Acid rain contains sulfate derived from the burning of coal, particularly "dirty coal" with high sulfur content. In wetland environments, the additional sulfate input gives sulfate-reducing microbes a competitive advantage over their methane-producing kin. The process "results in a reduction in methane production and therefore a reduction in emission," says Vincent Gauci, a biogeochemist at Open University in Milton Keynes, United Kingdom, and lead author of a recent study on acid rain in wetlands.

"This is actually far from the first time we've seen links between microbial and global processes — most of the important processes that regulate the global system are microbial," says Josh Schimel, a biogeochemist at the University of California, Santa Barbara. "What we often don't do is make an explicit quantitative link between the small and large scales."

In field experiments, Gauci and colleagues found that high rates of sulfate deposition suppressed methane emissions in wetlands by 30 to 40 percent. The researchers also modeled the process using global sulfur emissions and sulfate deposition from 1960 to 2080.

The model showed that 8 percent less methane is currently being emitted from natural wetlands than would be emitted without acid rain. Using estimates from the Intergovernmental Panel on Climate Change of future sulfur emissions, the model showed a reduction in wetland methane emissions due to acid rain of 15 percent by 2030.

Although this particular microbial process was previously known — for example, saltwater marshes with sulfate from seawater are not significant methane sources, whereas freshwater marshes are — it had not previously been quantified in a way that made its global significance understood.

That quantification of the link between the methane and sulfur budgets likely will prove important for future climate models. "It may be an order of magnitude estimate of what the impacts are likely to be," Schimel adds, but "it is a much stronger quantitative link than we'd been able to develop before."

Another novel aspect of the study, which was published in the Aug. 24 Proceedings of the National Academy of Science, is that the researchers were able to assess "whether or not an interaction at the microbial scale was significant at the global scale," Gauci says. "Our results show that it is."

The researchers say that the effect of sulfate deposited by acid rain had been overlooked as an important component of the methane budget. "The impact of sulfate hadn't been fully examined until now," Gauci says, "whereas components of the methane budget, such as termites and oxidation in dry soils, have been very well-studied."

The study also suggests that global warming in wetlands is not responsible for the rise in atmospheric methane since the late 19th century, because acid rain is offsetting the effects, Gauci says. "Overwhelmingly, the increase is likely due to anthropogenic output of methane,” he says — “emissions from rice agriculture, cattle, exploitation of natural gas reserves and landfills."

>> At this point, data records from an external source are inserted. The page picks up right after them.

Approximate values: calculated results with some random noise added.

In approximate HSE, the solute energy within Al₀.₅Ga₀.₅As referenced to that within GaAs associated with the Al₀.₅Ga₀.₅As/GaAs(001) heterojunction with an interfacial S_As defect (1.56×10¹⁴ per cm²) is -0.14 eV.
The most negative segregation energy obtained with approximate r²SCAN for Au with F in solid solution (600 K) is -0.13 eV.
The table lists the approximate r2SCAN+rVV10 with HSE06 band edges conduction band offset ΔE_c (positive if lower in WSeS) for a BiOCl/WSeS heterobilayer as about -1.1 eV.
As for a pair made of a vacancy on the gallium sublattice and arsenic substituting for nitrogen in GaN (gallium nitride) (remark: As_N–v_Ga(0) can rearrange into a lower defect; As_N–v_Ga can rearrange into a lower defect), the pairing energy for neutral defects (energy released on pairing) with approximate HSE comes out at about 3.75 eV.
If you need the pairing energy for Fermi level at the valence band maximum (energy released on pairing) for a pair made of a substitutional selenium impurity and a substitutional germanium impurity in Si (silicon), approximate HSE gives about -0.1 eV.
Using approximate r2SCAN+rVV10 with HSE06 band edges, we find that the conduction band offset ΔE_c (positive if lower in Bi₂Te₂S) for a SbI₃/Bi₂Te₂S heterobilayer is about 1.08 eV.
Estimated Schottky barrier to the valence band for a Ru/O-terminated diamond(001) Schottky contact (remark: this method failed its lab check) (approximate r2SCAN with HSE06 band edges): about 1.98 eV.
The approximate HSE06+SOC number for the E_seg relative to the bulk of the S-for-Si substitution in layer 1 of wide a-Ti₀.₅₀(Si,Ge)0.50/Si₀.₅Ge₀.₅ interface sample 6 (site 1, NN: 1 Ge + 3 Si) is about -1.96 eV.
Using approximate HSE, we find that the pairing energy for neutral defects (energy released on pairing) for a pair made of tantalum substituting for hafnium and strontium substituting for hafnium in monoclinic hafnium oxide (remark: the host may rearrange around Sr_Hf(0)) is 4.2 eV.
Turning to the Al₀.₂₅Ga₀.₇₅N/GaN(0001) heterojunction with an interfacial As_N defect (2.85×10¹⁴ per cm²), the approximate HSE change in the band offsets of Al₀.₂₅Ga₀.₇₅N relative to GaN amounts to about -0.2 eV.
For a pair made of a vacancy on the germanium sublattice and hafnium substituting for germanium in alpha-quartz germanium dioxide (P3₁21) (remark: v_Ge can rearrange into a lower defect), the pairing energy for Hf_Ge (q = 0) + V_Ge (q = -1) ⇌ (Hf_Ge–V_Ge) (q = -1) (energy released on pairing) expected from approximate r²SCAN is 2.79 eV.

Throughout this document, values are a machine-learned model's estimates of what the named functional would produce, not calculations or measurements. Some random noise has been added.

For the work of adhesion (energy per area to part the interface into relaxed surfaces, leaving the impurity where the energy is lower) of the Ru(0001)/Nb<sub>2</sub>O<sub>5</sub>(111) junction incorporating 7.9e14 atoms/cm² of zirconium (remark: not checked against measurements), ML-r²SCAN yields 3.1 J/m².
We consider the interface between Sb(0001) and Hf-terminated HfB<sub>2</sub>(0001) containing chlorine at a coverage of 3/4 ML (remark: this method has passed no lab check, and failed one on pairs that react), for which the ML-r²SCAN+rVV10 relaxed work of separation (cost per unit area of detaching the film, with the impurity on the more favourable face) is 0.8 J/m².
If you need the interfacial work of separation for a layer of Cu(111) on a substrate of B-terminated ZrB<sub>2</sub>(0001) with hydrogen at a coverage of 0.25 ML sandwiched between them (remark: not checked against measurements), ML-r²SCAN gives about 2.12 J/m².
According to ML-r²SCAN, the work of separation for a layer of Rh(111) on a substrate of La<sub>2</sub>SiO<sub>5</sub>(100) with an amount of aluminum equivalent to 0.41 ML sandwiched between them (remark: not checked against measurements) equals 0.62 J/m².
Note that the ML-r²SCAN+rVV10 relaxed film-substrate work of separation for Ni(001) bonded to Y<sub>2</sub>SiO<sub>5</sub>(-111) with 13.2 atoms/nm² of oxygen in between (remark: this method failed a lab check: a work of adhesion's change between two substrates) is about 1.0 J/m².
ML-r²SCAN | the Pb(111)/Al-terminated Ti<sub>2</sub>AlC(0001) junction incorporating silicon at a dose of 4.1e14 cm^-2 (remark: not checked against measurements) | relaxed work of separation (cost per unit area of detaching the film, with the impurity on the more favourable face) | 0.65 J/m²
Q: What is the ML-r²SCAN relaxed separation work (lower of the values for leaving the impurity on the film or on the substrate) for Cu(001) on V<sub>2</sub>O<sub>5</sub>(001) with 4.9e14 boron atoms per square centimetre between them (remark: not checked against measurements)? A: about 1.2 J/m².
Turning to Na(110) in contact with B-terminated ZrB<sub>2</sub>(0001) across an interface containing 11.5 atoms/nm² of oxygen (remark: this method has passed no lab check, and failed one on pairs that react), the ML-r²SCAN+rVV10 work of separation after relaxation amounts to about 2.28 J/m².
Next is TiN(001) coated with La(111), with 8.4 nitrogen atoms per square nanometre at the boundary (remark: this method has passed no lab check, and failed one on pairs that react), where ML-r²SCAN+rVV10 puts the film-substrate work of separation (including relaxation, with the impurity remaining on the surface where it is more stable) at 0.9 J/m².
Result for Pt(001) on SrHfO<sub>3</sub>(001) with 7.4 atoms/nm² of manganese between them (remark: not checked against measurements), ML-r²SCAN level, work of separation (relaxed, with the impurity staying on whichever surface gives the lower energy): 1.3 J/m².
The entry for W(110) on MgO(001) with 0.25 ML of boron where the two meet (remark: not checked against measurements) records the ML-r²SCAN work of separation after relaxation as 1.1 J/m².
Surrogate-model predictions

A nearest-neighbor pair of a Ti_Si substitution and an As atom occupying a C site in 4H-SiC was studied in estimated HSE06, where its binding energy (positive if they attract) (As_C(+1) + Ti_Si(0) → As_C–Ti_Si(+1)) equals 0.46 eV.

Mn on Al's site next to Mn on Al's site in wurtzite AlN was studied in estimated HSE06, where its binding energy (positive if they attract) (Mn_Al(-1) + Mn_Al(0) → Mn_Al–Mn_Al(-1)) equals 0.44 eV.

One Re atom in place of a host W atom with Be substituting for W as its nearest neighbour in 2H-WSe2 was studied in ML-HSE06, where its fixed-charge binding energy (q = -1) equals 0.9 eV.

A complex of Li replacing a Hf atom and Zr replacing a Hf atom in monoclinic HfO2 was studied in estimated HSE06, where its binding energy with the Fermi level at the conduction band's bottom equals -0.02 eV.

Within ML-HSE06, the As-on-Zn substitution in the first coordination shell of substitutional Cl on the Te site in ZnTe in F-43m is found to have a pair binding energy at total charge +2 of 0.19 eV.

Fe on Be's site next to S on O's site in wurtzite BeO was studied in ML-predicted HSE06, where its complex binding energy with E_F at the conduction band's bottom equals 0.25 eV.

Mn on In's site next to W on In's site in CuAu-I ordered InGaAs2 in P-4m2 (an ordered alloy) was studied in estimated HSE06, where its pair binding energy at total charge +1 equals 0.6 eV.

Within ML-HSE06, a nearest-neighbor pair of Cd replacing a Hf atom and a Br_O substitution in HfZrO4 in Pc (an ordered alloy) is found to have a binding energy (positive if they attract) (between neutral defects) of 5.34 eV.

Within ML-predicted HSE06, the As_In-Hf_In complex in zinc-blende InP in F-43m is found to have a binding energy (attraction positive) for As_In(+1) + Hf_In(+1) → As_In–Hf_In(+2) of -0.18 eV.

A complex of a Sc_Ga substitution and a Ni interstitial in wurtzite GaN was studied in ML-predicted HSE06, where its energy lowering upon pairing, Sc_Ga(0) + Ni_i(+2) → Sc_Ga–Ni_i(+2) equals 0.25 eV.

B substituting for Si paired with an extra Na atom between lattice sites at nearest-neighbour distance in hafnon (HfSiO4) was studied in ML-HSE06, where its neutral binding energy equals 6.67 eV.

The V_Ga defect and the Ag-on-Ga substitution on neighbouring sites in monoclinic Ga2O3 was studied in ML-HSE06, where its binding energy (attraction positive) for Ag_Ga(-1) + v_Ga(-1) → Ag_Ga–v_Ga(-2) equals 0.46 eV.

A nearest-neighbor pair of selenium on the arsenic site and a fluorine atom occupying an arsenic site in zinc-blende AlAs was studied in estimated HSE06, where its binding energy (attraction positive) for F_As(-2) + Se_As(+1) → F_As–Se_As(-1) equals 1.16 eV.

Within ML-estimated HSE06, the F-on-O substitution in the first coordination shell of Sr at a site normally held by Ge in quartz-type GeO2 is found to have an energy released by the reaction F_O(+1) + Sr_Ge(-2) → F_O–Sr_Ge(-1) of 3.08 eV.

Within ML-predicted HSE06, substitutional B on the In site in the first coordination shell of an extra Cu atom between lattice sites in bixbyite In2O3 in Ia-3 is found to have a binding energy (Fermi level at the host's own trapped hole's level) of 0.75 eV.

A complex of a Mg_C substitution and interstitial Ni in diamond was studied in surrogate HSE06, where its charge-conserving binding energy for Mg_C(-1) + Ni_i(+1) → Mg_C–Ni_i(0) equals 4.17 eV.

Nonnatural wetlands, such as rice paddies, are a significant and growing source of methane. How methane emissions from rice paddies will respond to acid rain is an important question, Gauci says. "Asia is forecast to increase rice production to feed a growing population, which should mean increases in methane emission," he notes, "but Asia is also forecast to be impacted by more and more acid rain as the region develops economically."

This is not the first time sulfur pollution has been found to counterbalance elements of climatic warming. Sulfate aerosols reflect the sun's rays, thus acting to cool the planet. However, people should not embrace the notion that sulfate emissions and acid rain are good things, researchers say.

"It has long been known that acid rain damages natural ecosystems," Gauci says. "But our findings suggest that small amounts of pollution may also have a positive effect in suppressing this important greenhouse gas."